Genre: Historical/Fantasy, LGBT
Half faerie orphan and vagabond Julius LaRousse ekes out an adventurous life by stealing. Little does he know, when he foils the attempts of a dockside thief to rob the high born Scottish Lady with the Japanese name (in order to steal from her himself, of course) that this will lead him into almost more adventure than he can handle. Thrown together with Irish adventurer, Curran, the three stumble from one escapade to another, culminating in them being exiled from France and sent to America. Meanwhile Julius is trying, with limited success but great persistence to get into the pants of both his companions. When he does succeed, however, it only leads to more disaster.

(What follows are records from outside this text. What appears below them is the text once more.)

{"compound": "Cr3Si2GeTe3O24", "space_group": "P-1", "method": "ML-r2SCAN+rVV10", "K0 [GPa]": 45.6}
{"compound": "Ca₆Ge₃N₁₂Si₂Sn", "space_group": "#9", "method": "ML-r²SCAN", "K0 [GPa]": 124}
{"compound": "ordered Zr₀.₇₅Ti₀.₂₅C", "space_group": "#166", "method": "ML-r²SCAN", "K0 [GPa]": 235}
{"compound": "ordered CsLiPSe₃", "space_group": "#12", "method": "ML-r²SCAN", "K0 [GPa]": 14.2}
{"compound": "AlGeZr₂", "space_group": "#38", "method": "ML-LDA", "K0 [GPa]": 133}
{"compound": "H₂O₃Sn", "space_group": "#62", "method": "ML-r2SCAN+rVV10", "K0 [GPa]": 79}
{"compound": "Hf₂In₃Ti₃", "space_group": "#71", "method": "ML-r²SCAN", "K0 [GPa]": 102}
{"compound": "Bi₇Li₃Se₁₂", "space_group": "#12", "method": "ML-r²SCAN", "K0 [GPa]": 32.5}
{"compound": "BaIn₆Ir₂Ni₃", "space_group": "#139", "method": "ML-r²SCAN", "K0 [GPa]": 94}
{"compound": "GeIr", "space_group": "Cmcm", "method": "ML-r²SCAN", "K0 [GPa]": 196}
{"compound": "C12H13N3O2S", "space_group": "P-1", "method": "ML-r2SCAN+rVV10", "K0 [GPa]": 13.2}
{"compound": "Ga₃RuTm", "space_group": "#221", "method": "ML-r²SCAN", "K0 [GPa]": 127}
{"compound": "Cu₂Mo₄Sr₃", "space_group": "#12", "method": "ML-r²SCAN", "K0 [GPa]": 54}
{"compound": "AgAl₂₇As₁₈Cu₈Se₁₈", "space_group": "#115", "method": "ML-r²SCAN", "K0 [GPa]": 73}
{"compound": "NiRhScZn", "space_group": "#123", "method": "ML-r²SCAN", "K0 [GPa]": 154}
{"compound": "TlSbSe2", "space_group": "P21/m", "method": "ML-r2SCAN+rVV10", "K0 [GPa]": 28.7}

Estimates, from a fitted model

# ML-estimated band gap [electron volts]; ML-estimated ΔH_f [eV/at.]; ML-estimated high-frequency dielectric constant; ML-estimated Young modulus [GPa]; ML-estimated Debye characteristic temperature [K]
LiMgGaN2 is 3.5 -0.83 4.63 214 662
R-3m KYSe0.5S1.5 is 3.7 -2.15 4.57 71 306
Rb2La2SnGe2S9 is 2.9 -1.36 5.2 37.7 213
Sr0.7Eu0.3O is 2.2 -3.12 4.38 140 388
Cs2KEu3BiH12 is 1.7 -0.49 4.80 29.4 193
Na2.88K0.12Sb is 1.1 -0.53 7.1 31.4 253
F6GeSr is 8.6 -3.33 2.08 47.9 292
TbFeS3 is 0.78 -1.46 9.8 98 308
Rb2Sn(PSe3)2 is 2.0 -0.64 5.8 21.7 146
CdGeN2 is 2.2 -0.13 5.5 195 460
Cs3HoI6 is 4.0 -1.75 3.20 13.5 98.5
Cs0.94K0.06Sn2Br5 is 3.3 -1.16 4.54 19.6 126
P-43m LiCu3SbS4 is 1.5 -0.51 7.5 57 277
Rb3Ta2PS11 is 2.2 -1.01 4.60 26.0 183
ZnCu2GeSe4O3 is 1.6 -0.73 7.1 52 246
BaCuAs2O7 is 2.9 -1.82 3.16 75 324
Ge0.03C0.97BrN is 5.9 0.44 2.76 12.2 148
CsRb6TmSb12S23 is 1.9 -0.73 6.6 27.6 176
Mg3Sb0.91Bi1.09 is 0.15 -0.42 14.4 38.9 197
In0.28Ga0.72CuS2 is 2.1 -0.70 6.5 86 321
Hg4CdAl2Te8 is 1.0 -0.36 9.4 39.3 148
Zr(WN4)2 is 2.0 -0.32 6.6 112 335
R3m FeSbAlTe is 0.8 -0.27 12.1 70 239
CsSiAsS4 is 2.8 -0.86 4.50 21.6 182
Estimates, from a fitted model

# ML-estimated formation enthalpy [eV per atom]; ML-estimated T_m [K]; ML-estimated bulk modulus [GPa]; ML-estimated Debye temperature [K]
LiCdCl3 -1.6 705 26.4 217
Rb2Ti4O9 -3.1 1619 110 488
Al4Cr (space group Im-3m) -0.14 1307 100 548
Y2Ag17 -0.14 1222 92 217
Sr3As2O8 -2.6 1853 82 388
Gd3Tc2S8Br -1.5 1538 69 269
Ni3P2S8 (space group Cmce) -0.42 1069 29.9 259
Al2Si2O7 (space group P4_12_12) -3.3 1630 111 755
EuInO3 -2.7 2117 167 405
Na5InIrO6 -1.6 1275 76 375
CdIrF6 -1.9 763 21.7 205
YBrO -3.3 1657 42.9 261
CuH3PO5 -1.5 796 42.8 427
K3H12C12N13 0.00 338 10.1 227
Al13Ge3 -0.03 794 79 384
ordered Sn0.5Ge0.5O2 (space group P2_1/c) -2.0 1722 223 621
RbCdI3 (space group Pnma) -1.1 651 15.2 117
YbSi2Rh -0.9 1729 134 291
ZnAlSiO4F -3.0 1656 143 629
CsFeO2 -1.8 1533 59 283
MgMo3 0.06 1876 181 401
Machine-learning estimates (not calculations).

amorphous Ga43Ge18As5Se34 by ML-r²SCAN+rVV10 (remark: a learned potential made the glass) => Young's modulus (Y) 60 GPa
amorphous Sn44Ge13Se43 by ML-r²SCAN+rVV10 (remark: a learned potential made the glass) => Young's modulus (Y) 30.7 GPa
amorphous Al74N26 (density 2.589 g/cm³) by ML-r²SCAN+rVV10 (remark: a learned potential made the glass) => Young's modulus (Y) 163 GPa
amorphous B0.56Al0.44O0.475N0.683 by ML-r²SCAN+rVV10 (remark: a learned potential made the glass) => Young's modulus (Y) 147 GPa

ML-r2SCAN with HSE06 band edges predicts that a Li_Zn center in ZnSiO3 (C2/c, #15) (under the most favorable growth conditions for the defect) (remark: further charges may be stable) has an energy of defect formation with the Fermi level at the gap centre of 0.27 eV.

ML-HSE06 with spin–orbit coupling predicts that the GaP–Ga0.9375In0.0625As heterointerface on a (110) GaP substrate (remark: this method failed a lab check) has a valence band offset (GaP relative to In0.0625Ga0.9375As) of -0.82 eV.

ML-r2SCAN+U gives Zn2P2O7 (C2/m, #12) an effective hole mass of 1.86 mₑ.

ML-r2SCAN+rVV10 predicts that the NaHoS2 (0001) (R-3m)/GaAs (110) (F-43m) interface, coincidence cell 2 (remark: this method failed a lab check) has a W_sep of 0.25 J m-2.

ML-r²SCAN gives Mn15Ni16Ga (Fm-3m, #225) a formation energy of -0.28 eV per atom.

ML-r2SCAN on a learned potential's paths predicts that Mg migration by the vacancy mechanism in Mg6PtO8 (Fm-3m) (charge: 2, path: the easiest) has a diffusion energy barrier of 0.88 eV.

ML-r²SCAN gives an isolated Te solute atom in Al (Fm-3m, #225) a solution energy relative to the elemental solute of 1.79 eV.

ML-r²SCAN predicts that La3Pd7Ge4 (C2/m, #12) (remark: without LO-TO splitting) has a highest optical phonon frequency at Γ of 211 cm-1.

ML-r2SCAN+rVV10 gives CuAl2-structured Ni2B (112) covered by Pd (001) (remark: this method failed a lab check) a W_sep of 4.01 J m-2.

ML-r²SCAN predicts that MgGa2SiN4(102) (I-42m, #121) has an ionization potential of 5.26 eV.

ML-r²SCAN gives Ta6W5Ga (Immm, #71) a plasma energy of 4.12 eV.

ML-r2SCAN with HSE06 band edges predicts that a V_O center in Sr4BiPO (I4mm, #107) (under the most favorable growth conditions for the defect) (remark: further charges may be stable) has an energy of defect formation with the Fermi level at the gap centre of 0.12 eV.

ML-r²SCAN predicts that Li2GaRhTi2O8 (P4_32_12, #96) (remark: without LO-TO splitting) has a highest optical phonon frequency at Γ of 747 cm-1.

ML-HSE06 predicts that CsCrTeSe (F-43m, #216) has an estimated energy band gap of 0.90 eV.

ML-r²SCAN gives Ca3Ir2Si4 (C2/m, #12) an estimated energy band gap of 0.00 eV.

ML-PBEsol predicts that Zr5Si2Sb(001) (I4/mcm, #140) has an E_surf of 1.58 J m-2.

ML-r2SCAN+rVV10 with HSE06 band edges gives the Pd16S7 (110) (I-43m)/CdSe (10-10) (P6_3mc) interface (remark: this method failed a lab check) an electron injection barrier of 0.29 eV.

ML-r²SCAN predicts that K2BaH3N2(101) (P4_2/mmc, #131) has an E_surf of 0.19 J m-2.

ML-r²SCAN gives W3Ti2(20-3) (C2/m, #12) a work function Φ of 4.48 eV.

ML-r²SCAN predicts that ZrRhGa(0001) (P-62m, #189) has a ΔE_F* (r2SCAN) of -2.48 eV.

ML-r²SCAN predicts that Ba2Ta2SiNi4O13 (P-1, #2) has an effective hole mass of 8.1 mₑ.

ML-HSE06 gives Li4Ba3Si2N6(11-1) (C2/m, #12) (from the bulk band edges) an ionization potential of 2.29 eV.

ML-r²SCAN gives InAlAs2 (110) covered by NbZn3 an interface energy of 1.00 J m-2.

ML-HSE06 predicts that amorphous Si–Mg–Ti–O–N (22.4 at.% Si, 18.1 at.% Mg, 2.6 at.% Ti, 34.1 at.% O and 22.7 at.% N) (remark: a learned potential made the glass) has an estimated Eg including tail states of 3.48 eV.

I think you can tell from the above summary that I was underwhelmed by this. And I am very sorry that I was underwhelmed because the idea of the book ticks so many of my `ooh, must read!' buttons. Pseudo-17th Century history with added elves? Fantastic! Dark eyed sexy Irishmen? Sign me up! Tall ship on the cover, promising a bit of naval warfare? Woohoo! And these elements were all there, so it's somehow all the more grieving that I couldn't enjoy it at all.
Don't get me wrong, it is a well written and ambitious book. Loads of stuff happens, so it should not be boring. and yet I did find it boring. I suspect that it may be that the book is simply not to my taste. The main character narrates the whole thing, and even with a character I love, I find first person too intrusive and yet limiting a point of view. It makes me twitchy. Jules La Rousse, however is not a character I love. In fact I dislike him intensely, which makes sharing his POV for an entire book a bit of an ordeal. I think he's supposed to be a charming bad boy, but I found him a whining, despair-laden, cynical, selfish, dreary git. Equally, I found Keiko - the female love interest - a whining, strident yet vacillating harpy with nothing to recommend her. And Curran's accent annoyed me.
Jules was simultaneously too powerful and too wimpish for me to like. He can single handedly defeat giant sea monsters and use legendary thunder weapons! Yay! But he can't prevent a single thug from forcing him to perform oral sex on him? Why not? It seemed out of character for him not to just bite the guy's dick off.
Sigh. No, I shouldn't get started on all the things I didn't like, because it's probably unfair of me. People who enjoy darker characters; selfish, bad-boy characters, may enjoy this as it deserves to be enjoyed. I look at the standard of the writing and the complexity of the world building, and I wish I could like it as it deserves. I wish I could like it as I had wanted to. But I can't.
In a Seventeenth Century that never quite was, Julius Montclair LaRousse lives out a slightly off center fairy tale. A half-fé orphan, raised by Jesuits and turned brigand, he shares his adventures across France and into the New World as he tries to get the girl, the boy, and maybe save the French outpost in La Florida along the way.